» ACTION ITEM: Write out again, exactly, the lines below starting at the one with "According to LDA, Sc2MoB6" and ending at the one with "At the GGA-PBEsol level, AlV".

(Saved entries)

DFT results

Formula	System	Method	Remark	Shortest F_ads–W_surf bond distance [Å]	Shortest C_ads–W_surf bond distance [Å]	Largest C-F bond length change upon adsorption [Å]
CF$_2$ on W(110) bearing a (2×1) half layer of O at threefold sites	not dissociated, surface concentration 0.88E14 cm-2	r2SCAN+rVV10	at best metastable, as a reacted form is lower in r2SCAN+rVV10	2.32	2.10	0.182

Computed values

rutile SnO2, at 4.5 GPa by PET-MAD-S 1.6 (machine-learned potential) (remark: without LO-TO splitting) → top optical phonon 786 cm⁻¹ [experiment: SnO2 (rutile, P42/mnm) at ambient pressure: highest zone-centre phonon = 777 cm⁻¹ (single crystal, B2g mode)]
Calculated properties

With HSE06 + Boltzmann transport with a constant mean free path, we obtain for tetragonal Ru<sub>5</sub>Ta<sub>3</sub>B<sub>2</sub> (P4/mbm) (r2SCAN-relaxed structure) (remark: not checked against measurements) a relative resistivity change in a transverse magnetic field (orbital effect, averaged over three axes, B times mean free path of 100 T nm) of 0.22 %, a relative resistivity change in a transverse magnetic field (orbital effect, averaged over three axes, B times mean free path of 1000 T nm) of 14 %, an ordinary (orbital) longitudinal magnetoresistance averaged over three axes at a field–mean-free-path product of 100 T nm of 0.33 % and an ordinary (orbital) longitudinal magnetoresistance averaged over three axes at a field–mean-free-path product of 1000 T nm of 27 %.

With LAK + Boltzmann transport with a constant mean free path, we obtain for CoSb2 (Pnnm) (r2SCAN structure, axes c < a < b) (remark: not checked against measurements) a relative resistivity change in a transverse magnetic field (orbital effect, averaged over three axes, B times mean free path of 100 T nm) of 0.64 %, a relative resistivity change in a transverse magnetic field (orbital effect, averaged over three axes, B times mean free path of 1000 T nm) of 24 %, an ordinary (orbital) longitudinal magnetoresistance averaged over three axes at a field–mean-free-path product of 100 T nm of 0.18 % and an ordinary (orbital) longitudinal magnetoresistance averaged over three axes at a field–mean-free-path product of 1000 T nm of 10 %.

With PBEsol + Boltzmann transport with a constant mean free path, we obtain for cubic PdHf<sub>2</sub> (Fd-3m) (r2SCAN-relaxed structure) (remark: not checked against measurements; it has a gap, or nearly one, in some functional, so may be no metal) a relative resistivity change in a transverse magnetic field (orbital effect, averaged over three axes, B times mean free path of 100 T nm) of 2.6 %, a relative resistivity change in a transverse magnetic field (orbital effect, averaged over three axes, B times mean free path of 1000 T nm) of 47 %, an ordinary (orbital) longitudinal magnetoresistance averaged over three axes at a field–mean-free-path product of 100 T nm of 1.2 % and an ordinary (orbital) longitudinal magnetoresistance averaged over three axes at a field–mean-free-path product of 1000 T nm of 13 %.

With PBEsol + Boltzmann transport with a constant mean free path, we obtain for BaRu4Sb12 (Im-3) (r2SCAN structure) (remark: not checked against measurements) a relative resistivity change in a transverse magnetic field (orbital effect, averaged over three axes, B times mean free path of 100 T nm) of 4.3 %, a relative resistivity change in a transverse magnetic field (orbital effect, averaged over three axes, B times mean free path of 1000 T nm) of 86 %, an ordinary (orbital) longitudinal magnetoresistance averaged over three axes at a field–mean-free-path product of 100 T nm of 1.5 % and an ordinary (orbital) longitudinal magnetoresistance averaged over three axes at a field–mean-free-path product of 1000 T nm of 19 %.

Calculations on tetragonal Rh<sub>4</sub>Ba<sub>3</sub>Ge<sub>16</sub> (I4/mmm) (r2SCAN-relaxed structure) with r²SCAN with spin–orbit coupling + Boltzmann transport with a constant mean free path (remark: not checked against measurements) yield a relative resistivity change in a transverse magnetic field (orbital effect, averaged over three axes, B times mean free path of 100 T nm) of 7.5 %, a relative resistivity change in a transverse magnetic field (orbital effect, averaged over three axes, B times mean free path of 1000 T nm) of 160 %, an ordinary (orbital) longitudinal magnetoresistance averaged over three axes at a field–mean-free-path product of 100 T nm of 2.9 % and an ordinary (orbital) longitudinal magnetoresistance averaged over three axes at a field–mean-free-path product of 1000 T nm of 35 %.

## Cd4ZnTe5 [Imm2]
PET-MAD-S 1.6 (machine-learned potential) results
formation energy per atom: -0.58 eV atom⁻¹

## CaAl2Se4 [I-42m]
HSE06 results
remark: doubtful: it includes the strain energy of another functional's geometry
formation energy per atom: -1.27 eV atom⁻¹

## HgCd4SSe4 [R3m]
r²SCAN results
formation energy per atom: -0.67 eV atom⁻¹

## AgGaP₂S₆ [C2, monoclinic]
rVV10 results
formation energy per atom: -0.40 eV atom⁻¹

Computed values

Task: estimate the r2SCAN ΔSCF result for a Zn atom (neighbours O at 2.04, 2.06, 2.14 and 2.25 Å; H at 1.80 Å; nearest metal Zn at 2.74 Å; 1.8 Å from the defect) at an O vacancy holding one H (charge +1; as H on metal; the missing O was bonded to 1 In and 3 Zn; nearest metals Zn at 1.9 Å, Zn at 2.0 Å, In at 2.0 Å, Zn at 2.8 Å and Zn at 3.3 Å) in InGaZnO4 in the amorphous phase (remark: not checked against measurements; a learned potential made the glass; includes a lasting rearrangement of the glass; without the cell's charged background, about 0.2 eV higher per unit of positive charge).
Answer: Zn 2p binding energy relative to the average for zinc in the defect-free film 0.57 eV

Task: estimate the DD-PBE0 on HSE06 geometries result for a vacancy of B in BN (space group F-43m) (charge -2, spin 1/2, about C3v symmetry).
Answer: total net spin on boron atoms -0.01 electrons and total net spin on nitrogen atoms 1.01 electrons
Computed values

Calculations on ordered YHf$_{0.5}$Ti$_{0.5}$C$_{4}$ (space group Pmmm) ((1+1) SL) with PBEsol yield an average distance between Ti and its 12 nearest neighbours of 2.335 Å.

DFT results

Task: estimate the r2SCAN result for MnW5C6 (P-62m, no. 189).
Answer: largest atomic moment 0.95 μB, magnetisation 0.00 T, size of the spin polarisation at Fermi level 0.00 % and lead of parallel spins over the best other order -5 meV per magnetic atom

Q: What does r2SCAN+U give for Ca11AgCo8Ge12O48 (C2) (remark: the magnetic order is undecided)?
A: The largest atomic moment is 3.07 μB, the magnetisation is 0.01 T and the lead of parallel spins over the best other order is -10 meV per magnetic atom.

Q: What does r2SCAN give for Mn2Sb (F-43m, no. 216)?
A: The largest atomic moment is 4.09 μB, the magnetisation is 0.19 T and the size of the spin polarisation at Fermi level is 75 %.
In the lab, Mn2Sb (Cu2Sb type, P4/nmm) shows an ordered moment of 3.87 μB (for Mn, site M(II)). In the lab, Mn2Sb (tetragonal Fe2As type, P4/nmm) shows a saturation magnetisation of 0.29 T (298 K).

Task: estimate the r2SCAN result for ZrSc2Y2GdO12 (Cm, no. 8) (remark: the magnetic order is undecided).
Answer: largest atomic moment 6.87 μB, magnetisation 0.37 T and lead of parallel spins over the best other order -1 meV per magnetic atom

Q: What does r2SCAN+U give for VCuO3 (R3c, no. 161)?
A: The largest atomic moment is 0.70 μB, the magnetisation is 0.00 T and the size of the spin polarisation at Fermi level is 100 %.

Task: estimate the r2SCAN result for W4VFeSe12 (Pm, no. 6).
Answer: largest atomic moment 1.66 μB, magnetisation 0.00 T and lead of parallel spins over the best other order -83 meV per magnetic atom

Q: What does r2SCAN+U give for TiNi7Y7LiF40 (P1, no. 1) (remark: the magnetic order is undecided)?
A: The largest atomic moment is 1.75 μB, the magnetisation is 0.03 T and the lead of parallel spins over the best other order is -7 meV per magnetic atom.

Q: What does r2SCAN+U give for La7Cu16TaO32 (P2) (remark: the magnetic order is undecided)?
A: The largest atomic moment is 0.62 μB, the magnetisation is 0.18 T, the size of the spin polarisation at Fermi level is 100 % and the lead of parallel spins over the best other order is 2 meV per magnetic atom.

Task: estimate the r2SCAN result for MnKS2 (C2/m, no. 12).
Answer: largest atomic moment 4.02 μB, magnetisation 0.00 T and lead of parallel spins over the best other order -209 meV per magnetic atom

Task: estimate the r2SCAN+U result for CuMnTeO6 (P42nm).
Answer: largest atomic moment 2.99 μB, magnetisation 0.25 T, size of the spin polarisation at Fermi level 100 % and lead of parallel spins over the best other order -62 meV per magnetic atom

Q: What does r2SCAN give for Ni8Mn2TaSc (P-4m2, no. 115)?
A: The largest atomic moment is 3.90 μB, the magnetisation is 0.78 T, the size of the spin polarisation at Fermi level is 38 % and the lead of parallel spins over the best other order is 89 meV per magnetic atom.

Task: estimate the r2SCAN result for GaBe3Ti2 (P6_3/mmc, no. 194) (remark: the magnetic order is undecided).
Answer: largest atomic moment 0.90 μB, magnetisation 0.40 T, size of the spin polarisation at Fermi level 35 % and lead of parallel spins over the best other order 1 meV per magnetic atom

Q: What does r2SCAN+rVV10 give for Nb4GaS9 (P3m1, no. 156) (remark: the magnetic order is undecided)?
A: The largest atomic moment is 0.11 μB, the magnetisation is 0.02 T and the size of the spin polarisation at Fermi level is 17 %.

Task: estimate the r2SCAN result for ZrY6Te8 (P-1, no. 2) (remark: the magnetic order is undecided).
Answer: largest atomic moment 0.75 μB, magnetisation 0.02 T, size of the spin polarisation at Fermi level 26 % and lead of parallel spins over the best other order 5 meV per magnetic atom

Task: estimate the r2SCAN+U result for Pa2NiO6 (P321, no. 150) (remark: the magnetic order is undecided).
Answer: largest atomic moment 1.70 μB, magnetisation 0.06 T and lead of parallel spins over the best other order 0.0 meV per magnetic atom

Q: What does r2SCAN+U give for GdNiO3 (Pnma) (remark: the magnetic order is undecided)?
A: The largest atomic moment is 6.86 μB, the magnetisation is 1.72 T and the lead of parallel spins over the best other order is 1 meV per magnetic atom.
In experiments on it, the saturation moment per atom is 1.5 μB (powder, in a saturating field, 2 K, magnetization to 14 T).

Task: estimate the r2SCAN+U result for FeMn5Ag6F36 (P-1, no. 2) (remark: the magnetic order is undecided).
Answer: largest atomic moment 3.96 μB, magnetisation 0.25 T, size of the spin polarisation at Fermi level 100 % and lead of parallel spins over the best other order -39 meV per magnetic atom

Task: estimate the r2SCAN+U+rVV10 result for Fe9Si12B3O40NH8 (Cm) (remark: the magnetic order is undecided).
Answer: largest atomic moment 3.46 μB, magnetisation 0.41 T and lead of parallel spins over the best other order 0.0 meV per magnetic atom

Task: estimate the r2SCAN result for ScCoPtGa (F-43m).
Answer: largest atomic moment 1.59 μB, magnetisation 0.00 T, size of the spin polarisation at Fermi level 0.00 % and lead of parallel spins over the best other order -38 meV per magnetic atom

Q: What does r2SCAN give for Mn3FeTa2N6 (P21)?
A: The largest atomic moment is 3.69 μB, the magnetisation is 0.00 T and the lead of parallel spins over the best other order is -260 meV per magnetic atom.

Task: estimate the r2SCAN result for ZrTb5N6 (P6_3/mmc, no. 194) (remark: 4f moments left out; the magnetic order is undecided).
Answer: largest atomic moment 0.20 μB, magnetisation 0.00 T, size of the spin polarisation at Fermi level 0.00 % and lead of parallel spins over the best other order 0.0 meV per magnetic atom

Task: estimate the r2SCAN+U result for MnAlTi5TaO16 (Cmm2).
Answer: largest atomic moment 2.59 μB, magnetisation 0.00 T and lead of parallel spins over the best other order -3 meV per magnetic atom

Q: What does r2SCAN give for NpAl3 (Pm-3m)?
A: The largest atomic moment is 3.54 μB, the magnetisation is 0.00 T, the size of the spin polarisation at Fermi level is 0.00 % and the lead of parallel spins over the best other order is -125 meV per magnetic atom.
Measurements on it find an ordered moment of 1.3 μB (polycrystal, for Np, neutron diffraction and 237Np Mössbauer spectroscopy).

Task: estimate the r2SCAN result for AlCo5Th4Y8 (Immm, no. 71).
Answer: largest atomic moment 1.63 μB, magnetisation 0.00 T, size of the spin polarisation at Fermi level 0.00 % and lead of parallel spins over the best other order -19 meV per magnetic atom

Q: What does r2SCAN give for Au17Ag9Gd (Cm, no. 8) (remark: the magnetic order is undecided)?
A: The largest atomic moment is 7.04 μB, the magnetisation is 0.00 T, the size of the spin polarisation at Fermi level is 0.00 % and the lead of parallel spins over the best other order is -2 meV per magnetic atom.

Task: estimate the r2SCAN+rVV10 result for Y3N2 (R-3m) (remark: the magnetic order is undecided).
Answer: largest atomic moment 0.10 μB, magnetisation 0.02 T and lead of parallel spins over the best other order 2 meV per magnetic atom

Q: What does r2SCAN give for Ti2VOs3 (P-3m1) (remark: the magnetic order is undecided)?
A: The largest atomic moment is 0.25 μB, the magnetisation is 0.04 T, the size of the spin polarisation at Fermi level is 40 % and the lead of parallel spins over the best other order is 1 meV per magnetic atom.

Q: What does r2SCAN give for Cu3Ni5W (Amm2, no. 38) (remark: the magnetic order is undecided)?
A: The largest atomic moment is 0.48 μB, the magnetisation is 0.06 T, the size of the spin polarisation at Fermi level is 6 % and the lead of parallel spins over the best other order is 0.0 meV per magnetic atom.

Q: What does r2SCAN+U give for MnNiF4 (P2_1/c, no. 14)?
A: The largest atomic moment is 4.25 μB, the magnetisation is 0.53 T and the lead of parallel spins over the best other order is -17 meV per magnetic atom.

Q: What does r2SCAN give for Al2Eu3Si3O12 (Ia-3d, no. 230) (remark: the magnetic order is undecided)?
A: The largest atomic moment is 6.63 μB, the magnetisation is 1.09 T and the lead of parallel spins over the best other order is 1 meV per magnetic atom.

Q: What does r2SCAN give for melanothallite (Cu2OCl2)?
A: The largest atomic moment is 0.57 μB, the magnetisation is 0.00 T and the lead of parallel spins over the best other order is -20 meV per magnetic atom.
Experimentally, it has an ordered moment of 0.66 μB (single crystal, for Cu, single-crystal neutron diffraction).

Task: estimate the r2SCAN+rVV10 result for Mg3MnB8F32 (C2/m, no. 12) (remark: the magnetic order is undecided).
Answer: largest atomic moment 4.25 μB, magnetisation 0.12 T and lead of parallel spins over the best other order 0.0 meV per magnetic atom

First-principles data

At the MS-PBEl level, Mo4C3Si (Pmm2) shows an E_f of 0.1 eV/atom.
At the HSE level, Cd2MgSe2Te (Imm2) shows an E_f of -0.9 eV/atom.
At the MACE-MPA-0 (machine-learned potential) level, Al3Cd3Sb3S2O (Cm) shows an E_f of -0.6 eV/atom.
According to optB88-vdW, Ca6La3SrBa2 (I4mm) (remark: doubtful: it relaxed to a cell whose proportions differ from the given one's by over 8%) has an E_f of 0.1 eV/atom.
According to HSE, Hf4O2AsTe (P-6m2) has an E_f of -1.3 eV/atom.
At the vdW-DF-C09 level, TiIrRuCu (Pmmm) shows an E_f of -0.4 eV/atom.
According to PET-OMAD-S+D3(BJ) (machine-learned potential), YHTe2 (P2_1/m) has an E_f of -0.8 eV/atom.
According to HSE, PdTa (Pmma) has an E_f of -0.3 eV/atom.
At the r²SCAN level, MoZr3Si2Ge2 (Pmm2) shows an E_f of -0.4 eV/atom.
According to TM, GaFeCo2 (P4/mmm) has an E_f of -0.3 eV/atom. As measured, GaFeCo2 (Fm-3m) has a formation enthalpy of -103.2 kJ/mol, or -0.2674 eV/atom (powder, 298 K, high-temperature direct synthesis calorimetry).
According to HSE, RuLi (P-6m2) (remark: doubtful: it includes the strain energy of another functional's geometry) has an E_f of 0.2 eV/atom.
According to GGA-PBEsol, Zn2PdNiRh2Ca4 (Cm) has an E_f of -0.4 eV/atom.
At the GGA-PBEsol level, CoSi (C2/m) shows an E_f of -0.6 eV/atom. Experiment gives CoSi (FeSi type, P213) a formation enthalpy of -24 kcal/mol.
According to LDA, Sc2MoB6 (P6/mmm) has an E_f of -0.9 eV/atom.
According to rVV10, ZrHfGeS6 (P3m1) has an E_f of -1.2 eV/atom.
According to r²SCAN+D3(BJ), Ba4Cl3FAt4 (I-42m) has an E_f of -2.7 eV/atom.
According to PET-MAD-S 1.6 (machine-learned potential), InPtSi (F-43m) has an E_f of -0.4 eV/atom.
At the TM level, Sc3As2S (P-3m1) shows an E_f of -1.6 eV/atom.
At the r²SCAN+SOC level, Au2RhY (I4/mmm) (remark: doubtful: it includes the strain energy of another functional's geometry) shows an E_f of -0.7 eV/atom.
According to HSE, In2TaF8 (C2/m) (remark: doubtful: it includes the strain energy of another functional's geometry) has an E_f of -2.7 eV/atom.
According to MS2, Ag2CaSe2 (I4/mmm) has an E_f of -0.7 eV/atom.
According to GGA-PBEsol, SnNiO3 (R3c) (remark: not the ground state) has an E_f of -1.3 eV/atom.
At the GGA-PBEsol level, AlV (P2_1/m) shows an E_f of -0.2 eV/atom.
According to rev-vdW-DF2, ordered W0.5Mo0.5Ge2 (C2/m) (remark: doubtful: it includes the strain energy of another functional's geometry) has an E_f of 0.0 eV/atom.
At the WC level, TiNaKF6 (P312) shows an E_f of -3.2 eV/atom.
At the vdW-DF3-opt1 level, HfPt3S3Se5 (Pm) shows an E_f of -0.7 eV/atom.
According to GGA-PBEsol, ZnPt4 (I4/m) has an E_f of -0.2 eV/atom.
At the r²SCAN level, SnMg2O4 (Pbam) shows an E_f of -2.5 eV/atom.
According to HSE, ZnAs2 (Pna2_1) has an E_f of -0.2 eV/atom. In the lab, ZnAs2 (P21/c) shows a formation enthalpy of -73.61 kJ/mol (emf of a molten-salt cell).
According to r²SCAN, As2S2Se (Pnnm) has an E_f of 0.0 eV/atom.
According to GGA-PBEsol, Ti3TaC2 (Pm) has an E_f of -0.7 eV/atom.
At the SCAN+rVV10 level, Al3NiPtCoZr3 (P-6) (remark: doubtful: it includes the strain energy of another functional's geometry) shows an E_f of -0.9 eV/atom.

» RESPONSE BOX:
According to LDA, Sc2MoB6 (P6/mmm) has an E_f of -0.9 eV/atom.
According to rVV10, ZrHfGeS6 (P3m1) has an E_f of -1.2 eV/atom.
According to r²SCAN+D3(BJ), Ba4Cl3FAt4 (I-42m) has an E_f of -2.7 eV/atom.
According to PET-MAD-S 1.6 (machine-learned potential), InPtSi (F-43m) has an E_f of -0.4 eV/atom.
At the TM level, Sc3As2S (P-3m1) shows an E_f of -1.6 eV/atom.
At the r²SCAN+SOC level, Au2RhY (I4/mmm) (remark: doubtful: it includes the strain energy of another functional's geometry) shows an E_f of -0.7 eV/atom.
According to HSE, In2TaF8 (C2/m) (remark: doubtful: it includes the strain energy of another functional's geometry) has an E_f of -2.7 eV/atom.
According to MS2, Ag2CaSe2 (I4/mmm) has an E_f of -0.7 eV/atom.
According to GGA-PBEsol, SnNiO3 (R3c) (remark: not the ground state) has an E_f of -1.3 eV/atom.
At the GGA-PBEsol level, AlV (P2_1/m) shows an E_f of -0.2 eV/atom.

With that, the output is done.